Click on the chord diagram and that would add it on the reports layout. Enlarge the control to occupy the screen space and it should look as shown below.
Now that we have the visualization, it is time to populate data. Click on the Get Data menu and select Excel as shown below.
Navigate and point to the Excel file that you would have downloaded earlier. After you select it, you would be able to preview the data as shown below. Select Sheet2 and load the data.
After loading the data, the data model should look as shown below.
Select the control on the report layout, add Country to source, Year to destination and Remittance Outflow to values section. This should bring up the chord diagram as shown below. The matrix we are dealing with is large and as you can see the diagram becomes extremely complex and almost illegible. At this point we can derive that the larger blocks represent the total outward remittance from the entire world in a fiscal year. Also all the top 25 countries listed have outward remittance.
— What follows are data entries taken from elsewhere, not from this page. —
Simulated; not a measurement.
{"formula": "CsTlMnCl4", "space_group": "P2_1/m", "property": "magnetic ground state among collinear orders", "method": {"name": "r²SCAN+U+rVV10 (U = 1.7 eV on Mn)", "program": "dft", "known_error": "On oxides and halides with a U in our tests, it told rightly whether a magnet has a net moment or is an antiferromagnet in 158 of 184, missed measured ordered moments by 0.3 μB on average, and gave an order to 10 of 11 that really have none. Its competing phases and elements may have used any of our builds. Put on one zero, their energies agreed within 0.13 meV per atom in nine of ten, but about one magnetic run in fifty ended in another state."}, "notes": ["The moments are spins alone, and a site's is that within a sphere whose radius is about 0.4 of its atom's shortest bond.", "A label such as Cl1 counts that element's sites, in the structure's order.", "The values with spin–orbit coupling rest on a further run, with no atom moved and the spins started along c. All the others leave it out.", "In our tests on five chlorides and bromides, the gap in r²SCAN with a U was up to 1.5 eV too narrow.", "With spin–orbit coupling a gap in r²SCAN+U+rVV10 is usually too narrow, so it needn't be nearer the real one than the gap without."], "caution": "Some of these results are doubtful; see the notes after them.", "structure": {"cell": {"a": 6.428, "b": 7.179, "c": 10.125, "beta": 113.59}, "sites": [["Cs", "2e", 0.1493, 0.25, 0.4047], ["Tl", "2e", 0.3248, 0.25, 0.984], ["Mn", "2e", 0.6788, 0.25, 0.788], ["Cl", "2e", 0.8804, 0.25, 0.0423], ["Cl", "2e", 0.9081, 0.25, 0.6586], ["Cl", "4f", 0.556, 0.4858, 0.2715]], "relaxed_in": "r²SCAN+U+rVV10 (U = 1.7 eV on Mn)", "starting_structure": "a calculated one from the Alexandria database"}, "values": {"magnetic_order": "antiferromagnetic", "kind_of_order_is_decided_in_this_method": true, "net_moment_μB_per_formula_unit": 0.0, "site_moments_μB": {"Mn": [4.28, -4.28], "Cl1": [0.04, -0.04], "Cl2": [0.04, -0.04], "Cl3": [0.04, -0.04]}, "with_spin_orbit": {"sizes_of_spin_moments_μB": {"Mn": 4.28}}, "without_it_on_the_same_k_points": {"sizes_of_spin_moments_μB": {"Mn": 4.28}}, "list_of_orders": [{"order": "the ground state's order (spins opposed in all of the Mn–Mn pairs at 5.85 Å and half at 6.43 Å)", "energy_meV_per_magnetic_atom": -0.8}, {"order": "spins opposed in half of the Mn–Mn pairs at 5.85 Å and 1/4 at 6.43 Å", "energy_meV_per_magnetic_atom": -0.7}, {"order": "spins opposed in all of the Mn–Mn pairs at 5.85 Å and none at 6.43 Å", "energy_meV_per_magnetic_atom": -0.7}, {"order": "spins opposed in half of the Mn–Mn pairs at 5.85 Å and 3/4 at 6.43 Å", "energy_meV_per_magnetic_atom": -0.7}, {"order": "parallel spins", "energy_meV_per_magnetic_atom": 0}]}, "ground_state": {"method": "r²SCAN+U+rVV10", "program": "dft", "energy_above_hull_meV_per_atom": 54}, "notes_on_the_results": {"notes": ["By their coarse meshes of k-points, the list's energies can be several meV off.", "The lowest orders that were compared lie within 1 meV per magnetic atom of each other, so in this method the crystal would order only below about 10 K, if at all, unless other pairs of spins couple more strongly.", "Spins are opposed in all of the Mn–Mn pairs at 5.85 Å and in half at 6.43 Å. The spins form alternating (001) layers, 3.9 to 5.3 Å apart.", "This is the lowest state found from 15 collinear starts. The list's distances and energies, per Mn, are from rougher runs with fewer k-points, on the structure relaxed from parallel spins. With the full k-points, and relaxed only where that promised a gain, this state lies 0.8 meV per Mn below parallel spins. Relaxing this order promised next to no gain, so its structure is the one to which the parallel start relaxed. The list leaves out further states, from −0.5 up."]}}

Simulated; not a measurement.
{"series": "The slip by 1/3[1 -1 0 0] on (0 0 0 1), in the glide set in wurtzite ZnO, by free carriers", "what_changes": "the free carriers", "about": "These values are gathered from the members' own records, and the series may have further members that aren't given here. A pair of members is compared in the methods that have both. The methods disagree on it if two put it in opposite orders, each by more than any stated margin, and it's otherwise too close to tell if one is within that margin. Signs are counted likewise. A percentage is null where the mean size is within the margin. Agreement between methods doesn't show that they're right.", "quantities": [{"quantity": "the highest energy on the straight path, in mJ/m²", "methods_and_checks": [{"for": ["10×10²⁰ free electrons per cm³", "2×10²⁰ free electrons per cm³", "2×10²⁰ free holes per cm³", "10×10²⁰ free holes per cm³"], "about": "r²SCAN relaxed a member in the DFT code, with plane waves and PAW, and any other functional is a single point on that structure, scaled to its own volume but for HSE06 and TASK. The carriers have a uniform background of opposite charge in place of dopants, in the neutral crystal's lattice. The smearing weakens their binding, and a deep level can draw only on the carriers of this short cell. The energy of slip hasn't been checked against measurements. The effect of strain or of carriers hasn't been checked against measurements."}, {"for": ["none"], "about": "r²SCAN relaxed a member in the DFT code, with plane waves and PAW, and any other functional is a single point on that structure, scaled to its own volume but for HSE06 and TASK. The energy of slip hasn't been checked against measurements."}], "members": [{"member": "10×10²⁰ free electrons per cm³", "r2SCAN": 1004.0, "HSE06": 1002.0, "PBEsol": 948.0, "LDA": 1054.0}, {"member": "2×10²⁰ free electrons per cm³", "r2SCAN": 1011.0, "HSE06": 1015.0, "PBEsol": 952.0, "LDA": 1060.0}, {"member": "none", "r2SCAN": 1014.0, "HSE06": 1020.0, "PBEsol": 953.0, "LDA": 1062.0}, {"member": "2×10²⁰ free holes per cm³", "r2SCAN": 1003.0, "HSE06": 1006.0, "PBEsol": 944.0, "LDA": 1052.0}, {"member": "10×10²⁰ free holes per cm³", "r2SCAN": 983.0, "HSE06": 982.0, "PBEsol": 928.0, "LDA": 1034.0}], "agreement": {"margin": 5.0, "all methods": {"on_each_member's_sign": {"agree": 5, "disagree": 0}, "on_each_pair's_order": {"agree": 6, "disagree": 0, "too_close_to_tell": 4}}, "HSE06 against r2SCAN": {"on_each_member's_sign": {"agree": 5, "disagree": 0}, "on_each_pair's_order": {"agree": 8, "disagree": 0, "too_close_to_tell": 2}, "mean_difference": 2.0, "mean_absolute_difference_as_percent_of_the_mean_size": 0.3, "mean_absolute_difference_in_changes_between_members_as_percent_of_their_mean_size": 30.0}, "PBEsol against r2SCAN": {"on_each_member's_sign": {"agree": 5, "disagree": 0}, "on_each_pair's_order": {"agree": 6, "disagree": 0, "too_close_to_tell": 4}, "mean_difference": -58.0, "mean_absolute_difference_as_percent_of_the_mean_size": 5.8, "mean_absolute_difference_in_changes_between_members_as_percent_of_their_mean_size": 21.4}, "LDA against r2SCAN": {"on_each_member's_sign": {"agree": 5, "disagree": 0}, "on_each_pair's_order": {"agree": 8, "disagree": 0, "too_close_to_tell": 2}, "mean_difference": 49.4, "mean_absolute_difference_as_percent_of_the_mean_size": 4.9, "mean_absolute_difference_in_changes_between_members_as_percent_of_their_mean_size": 10.0}}}]}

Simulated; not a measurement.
{"formula": "SrMg5Sn3", "space_group": "Cmcm", "property": "electric field gradients and quadrupole couplings", "method": {"name": "r²SCAN", "program": "dft", "known_error": "In our tests on 74 crystals, 83 quadrupole couplings of various elements lay typically 10% from the measured ones, and within 25% four times in five, though small ones can be far off."}, "notes": ["The gradients are for atoms at rest. Vzz is the tensor's principal value of largest size. A coupling is the size of eQVzz/h, for the isotope's tabulated quadrupole moment Q (Stone, IAEA, INDC(NDS)-0833, 2021). A site's number counts its element's sites in the structure's order.", "Spin–orbit coupling is left out, which can move the gradients at and beside Sn. In our tests it moved some heavy elements' by next to nothing, and Bi's in Bi₂Se₃ by over half."], "caution": "Some of these results are doubtful; see the notes after them.", "structure": {"cell": {"a": 4.662, "b": 15.491, "c": 13.537}, "sites": [["Sr", "4c", 0, 0.1375, 0.25], ["Mg", "4a", 0, 0, 0], ["Mg", "8f", 0, 0.1918, 0.5615], ["Mg", "8f", 0, 0.4483, 0.1391], ["Sn", "4c", 0, 0.9018, 0.25], ["Sn", "8f", 0, 0.3756, 0.5591]], "relaxed_in": "r²SCAN", "starting_structure": "a calculated one from the Alexandria database"}, "values": {"sites": {"Sr": {"Vzz_1e21_V_per_m2": 3.97, "asymmetry": 0.2, "isotope": "87Sr", "quadrupole_coupling_size_MHz": 29.3, "highest_NQR_line_MHz": 4.86}, "Mg1": {"Vzz_1e21_V_per_m2": 1.45, "asymmetry": 0.11, "Vzz_axis": "at 61° to its shortest bond (to Mg)", "isotope": "25Mg", "quadrupole_coupling_size_MHz": 7.0, "highest_NQR_line_MHz": 2.09}, "Mg2": {"Vzz_1e21_V_per_m2": -0.96, "asymmetry": 0.26, "Vzz_axis": "towards a neighbouring Sn", "isotope": "25Mg", "quadrupole_coupling_size_MHz": 4.64, "highest_NQR_line_MHz": 1.37}, "Mg3": {"Vzz_1e21_V_per_m2": 0.85, "asymmetry": 0.2, "Vzz_axis": "along b", "isotope": "25Mg", "quadrupole_coupling_size_MHz": 4.07, "highest_NQR_line_MHz": 1.21}, "Sn1": {"Vzz_1e21_V_per_m2": -5.78, "asymmetry": 0.59}, "Sn2": {"Vzz_1e21_V_per_m2": 2.56, "asymmetry": 0.07}}}, "ground_state": {"method": "r²SCAN", "program": "dft", "energy_above_hull_meV_per_atom": 52, "magnetic_order": "none"}, "notes_on_the_results": {"notes": ["At Sr, Sn1 and Sn2, a coarser mesh of k-points may change the gradient by up to a quarter, or by 0.04 × 10²¹ V/m² where it is small."]}, "run_times": {"this_property": ["r²SCAN single point with electric field gradients, 2 runs (18 atoms): 14 s (192 k-points) and 16 s (432 k-points) on 16 vCPUs (AMD EPYC)."]}}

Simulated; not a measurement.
{"formula": "C3S2Cl4", "space_group": "P2_1/c", "property": "orbital make-up of the electronic states", "method": {"name": "r²SCAN+rVV10, with Löwdin's projections of the states", "program": "our DFT code", "known_error": "In our tests on 61 crystals, our DFT code and VASP agreed within 0.05 eV on a centre and 1 point on a share nine times in ten, but another choice of orbitals often changes a share by 10 to 60% of itself, and typically moves a centre by 0.1 eV, or by 0.3 for an early metal's d and 0.7 for a metal's p."}, "notes": ["Our DFT code projects the states on free atoms' orbitals, made orthogonal by Löwdin's method, and our own script averages over energy, so counts and shares are approximate.", "A shell's centre is the mean energy of the middle 80% of its filled states, over all its element's atoms, and its marks are the means around their 10% and 90% points. Its count includes its share of the bonds, so a formally empty shell has one too.", "Energies are from the valence-band top, and states are counted down to −17 eV. A shell may have gaps between its marks, so its centre is a mean and needn't be a level. Weight in a distant band can pull a mark far out, and the centre too.", "The shares of the highest filled and the lowest empty state are means over any states that are degenerate with them. Those within 0.3 eV can differ, since a flatter band nearby can outweigh that state.", "The rest of the states lies in shells that aren't named, such as most elements' outer s, or in no orbital, as between the atoms."], "caution": "The crystal's structure or ground state is in some doubt; see the notes after the results.", "values": {"filled_shells": {"C 2p": {"electrons_per_atom": 2.8, "centre_eV": null, "lower_mark_eV": null, "upper_mark_eV": -1.6}, "S 3p": {"electrons_per_atom": 3.7, "centre_eV": -4.35, "lower_mark_eV": null, "upper_mark_eV": -1.2}, "Cl 3p": {"electrons_per_atom": 5.1, "centre_eV": -2.75, "lower_mark_eV": -6.8, "upper_mark_eV": -0.3}}, "shares_within_0.3_eV_of_the_valence_band_top_percent": {"Cl 3p": 87, "S 3p": 7, "C 2p": 5, "the rest": 2}, "shares_within_0.3_eV_of_the_conduction_band_bottom_percent": {"C 2p": 51, "S 3p": 34, "Cl 3p": 11, "the rest": 5}, "shares_of_the_highest_filled_state_percent": {"Cl 3p": 89, "S 3p": 9, "C 2p": 2, "the rest": 1}, "shares_of_the_lowest_empty_state_percent": {"C 2p": 52, "S 3p": 32, "Cl 3p": 11, "the rest": 5}}, "structure": {"cell": {"a": 6.805, "b": 14.69, "c": 9.426, "beta": 123.91}, "sites": [["C", "4e", 0.0088, 0.1761, 0.2729], ["C", "4e", 0.051, 0.084, 0.3125], ["C", "4e", 0.1647, 0.693, 0.3979], ["S", "4e", 0.1073, 0.5073, 0.3478], ["S", "4e", 0.2921, 0.6021, 0.532], ["Cl", "4e", 0.1596, 0.2395, 0.9191], ["Cl", "4e", 0.2527, 0.0412, 0.5078], ["Cl", "4e", 0.2596, 0.7031, 0.9861], ["Cl", "4e", 0.4117, 0.0795, 0.1783]], "relaxed_in": "r²SCAN+rVV10", "starting_structure": "a calculated one from the Materials Cloud three-dimensional crystals database, as copied in the data set Massive Atomic Diversity"}, "ground_state": {"method": "r²SCAN+rVV10", "program": "our DFT code", "energy_above_hull_meV_per_atom": 134, "magnetic_order": "none"}, "notes_on_the_results": {"notes": ["Part of C 2p lies far down, among the s bands, which pull its lower mark down to −14.1 eV, and can pull its centre too, which comes out at −6.93 eV, so neither is given as a value.", "Part of S 3p lies far down, among the s bands, which pull its lower mark down to −9.5 eV, so that isn't given as a value.", "The remaining notes are on the crystal's structure and ground state.", "In our tests on crystals of molecules, so narrow a gap in r²SCAN+rVV10 was typically 25 to 40% narrower than HSE06's, which may itself be too narrow."]}, "run_times": {"this_property": ["Our DFT code, r²SCAN+rVV10 single point with density of states (36 atoms, 48 k-points, 252-point k-mesh for the density of states): 2.4 min on 16 vCPUs (Intel Xeon)."]}}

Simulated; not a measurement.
{"formula": "MgAl2C2", "space_group": "P-3m1", "property": "surface energy and band edges", "of": {"face": "(1 0 -1 1)", "termination": "Al, with C at 0.66 Å beneath it as cut"}, "method": {"name": "r²SCAN on a slab, with HSE06 for the band edges that are marked so", "program": "dft", "known_error": "In our tests on ten faces, ionisation energies were on average 0.4 eV off in HSE06 and 0.8 in r²SCAN, and up to 1.1 and 1.7 too low (MgO), and seven faces' affinities 0.3 and 0.4 eV off on average, and up to 0.9 and 1.2; the surface energy is untested."}, "notes": ["The cut breaks 9.1 Al–C (2.00 Å) and 9.1 Mg–C (2.50 Å) bonds per nm², for the two new faces together.", "The slab is bare and stoichiometric. A learned potential (PET-OMat) chose its cut and starting positions, from which r²SCAN relaxed it, with its middle held. A reconstruction may have been missed.", "The remaining notes are on the crystal's structure and ground state.", "The gap in r²SCAN is typically 20 to 30% too narrow, by our tests."], "structure": {"cell": {"a": 3.373, "c": 5.785}, "sites": [["Mg", "1a", 0, 0, 0], ["Al", "2d", "1/3", "2/3", 0.3506], ["C", "2d", "1/3", "2/3", 0.7296]], "relaxed_in": "r²SCAN", "starting_structure": "a measured one from the Crystallography Open Database", "slab": {"atoms": 40, "thickness_A": 20.9, "surface_cell": {"a": 3.37, "b": 6.7, "gamma": 75.4}}}, "values": {"surface_energy_J_per_m2": 1.6, "ionisation_energy_eV": 3.66, "electron_affinity_eV": 1.54, "ionisation_energy_hse06_eV": 3.86, "electron_affinity_hse06_eV": 1.37, "gap_at_face_eV": 2.12, "tensile_surface_stress_averaged_over_directions_N_per_m": 1.8, "outer_atoms_move_out_from_slab_middle_A": {"Al": -0.18}}, "ground_state": {"method": "r²SCAN", "program": "dft", "energy_above_hull_meV_per_atom": 0, "magnetic_order": "none"}, "run_times": {"this_property": ["The learned potential PET-OMat, first guess at the structure, which DFT may not use (5 atoms): 9 s on 4 vCPUs (AMD EPYC).", "The learned potential PET-OMat, screening and relaxations of candidate slabs, 3 runs (at most 128 atoms): from 32 s (1 face) to 3.7 min (12 faces) on 16 vCPUs, summing to 5.0 min.", "r²SCAN relaxation in a fixed cell, 2 runs (25 k-points, cell with vacuum): 8 s (15 atoms, 4 steps) and 9 s (20 atoms, 2 steps) on 4 vCPUs (AMD EPYC).", "r²SCAN relaxation in a fixed cell, 4 runs (cell with vacuum): from 10 s (30 atoms, 15 k-points, 5 steps) to 21 s (70 atoms, 9 k-points, 6 steps) on 16 vCPUs (AMD EPYC), summing to 55 s.", "r²SCAN single point, 8 runs: from 5 s (5 atoms, 180 k-points) to 18 s (30 atoms, 18 k-points, cell with vacuum) on 4 vCPUs (AMD EPYC), summing to 76 s.", "r²SCAN single point, 4 runs (cell with vacuum): from 7 s (40 atoms, 18 k-points) to 18 s (70 atoms, 12 k-points) on 16 vCPUs (AMD EPYC), summing to 46 s.", "r²SCAN single point with band energies, 3 runs: from 4 s (5 atoms, 144 k-points, bands at 1 k-point) to 12 s (20 atoms, 36 k-points, bands at 19 k-points, cell with vacuum) on 4 vCPUs (AMD EPYC), summing to 22 s.", "r²SCAN single point with band energies, 2 runs (cell with vacuum): 16 s (40 atoms, 18 k-points, bands at 31 k-points) and 43 s (70 atoms, 12 k-points, bands at 29 k-points) on 16 vCPUs (AMD EPYC).", "HSE06 single point with band energies (5 atoms, 196 k-points, bands at 3 k-points): 6 s on 16 vCPUs (AMD EPYC).", "HSE06 single point, 3 runs (cell with vacuum): from 11 s (15 atoms, 16 k-points) to 4.6 min (50 atoms, 6 k-points) on 16 vCPUs (AMD EPYC), summing to 6.8 min.", "Together these used 4.0 vCPU-hours.", "These runs were for 3 cuts of its faces together."]}}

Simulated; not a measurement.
{"formula": "DyCu4Ag", "space_group": "F-43m", "property": "Bader charges", "method": {"name": "r²SCAN, with Bader's analysis of the density", "program": "our DFT code", "known_error": "In our tests on ten compounds of lanthanides with 4f in the core, our DFT code's charge on the lanthanide was 0.03 to 0.08 e higher than VASP's, and no other element's differed by more."}, "notes": ["A Bader charge is not an oxidation state: in a salt it's usually smaller, and in an alloy it also counts how the atoms share the space.", "Our own script averages the atoms' charges, and gives any maximum of the density on a bond between two like atoms of a non-metal or metalloid to those atoms.", "Electrons between the atoms, as in an electride, count as an atom's unless the density has a maximum there.", "The remaining notes are on the crystal's structure and ground state.", "Dy is calculated as trivalent, with its 4f electrons held in the core, so their moment and levels are left out. Its PAW file is pslibrary's, regenerated with an added f projector that was set by agreement with VASP."], "structure": {"cell": {"a": 7.068}, "sites": [["Dy", "4a", 0, 0, 0], ["Cu", "16e", 0.6239, 0.6239, 0.6239], ["Ag", "4c", 0.25, 0.25, 0.25]], "relaxed_in": "r²SCAN", "starting_structure": "a calculated one from the Materials Project"}, "values": {"mean_charges_e": {"Dy": 1.56, "Cu": -0.29, "Ag": -0.4}, "mean_basin_volumes_Å3": {"Dy": 15.2, "Cu": 13.6, "Ag": 18.8}}, "ground_state": {"method": "r²SCAN", "program": "our DFT code", "energy_above_hull_meV_per_atom": 0, "magnetic_order_without_4f_moments": "none"}, "run_times": {"this_property": ["Our DFT code, r²SCAN single point with Bader charges (6 atoms, 1,024 k-points): 17 s on 4 vCPUs (AMD EPYC)."]}}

As every country has outward remittance in each fiscal year, the volume of relationships is at its maximum. So, to make the diagram legible let’s focus on the remittance in the latest 3 years. For the same navigate to the visual filters and filter the year as shown below. This will remove the rest of the years from the diagram, reducing the volume of relationships shown on the diagram. The three biggest blocks or arcs represent the total of the fiscal year. Each of the other arcs represent the total of each country. And the connection arcs show the volume of remittance by each country in each year.
Each legend has an axis associated with it. If you carefully study the yellow, red and black blocks, you can read 0M and 0.3M at different ends for example in the yellow block. This shows the total range of remittance. If you hover your mouse, you will also be able to see the value as shown below.
Let’s reduce the volume of relationships further by limiting the top 10 countries in the dataset. From the visual filters, and apply the filter on country fields as Top 10. This would change the diagram as shown below. It’s easier to make out that United States, Saudi Arabia, Russia and Switzerland have the maximum outward remittance in the world.
Click on the United States block and it will highlight the connecting arcs. You can compare that the outward remittances are almost similar in all the three fiscal years. Also, its higher as compared to the rest of the world. This is also a common pattern for most of the other countries too.
But this may not be true for all the countries. If you select China as shown below, you would find that the outward remittance from China in 2014 was very low compared to rest of years and compared to the rest of the world. This means outward remittances grew in the past 2 years, which could mean change in geo-politics or government policies. This could be an observation of interest for analysts. The breadth of the connection arcs and legend arcs is proportional to the relative values in the dataset, making it convenient to compare any value in the entire dataset just with a glance.
With such a large variety of colors overlaying over one another through connecting arcs, it can be confusing at times. Let’s say we intend to show only the top 3 countries in one color and rest all in one common color, to emphasize on the top 3 countries versus rest of the world. To customize the colors, navigate to the format options tab and set the Show All options to On in the data colors section. It will show all the colors used for each legend and provide the option to customize the same.
In this way, we can use a Chord diagram to study the inter-relationships and proportions in a matrix format dataset with Power BI Desktop.
- Try to use the World Inward Remittance dataset to perform the same exercise and derive new insights.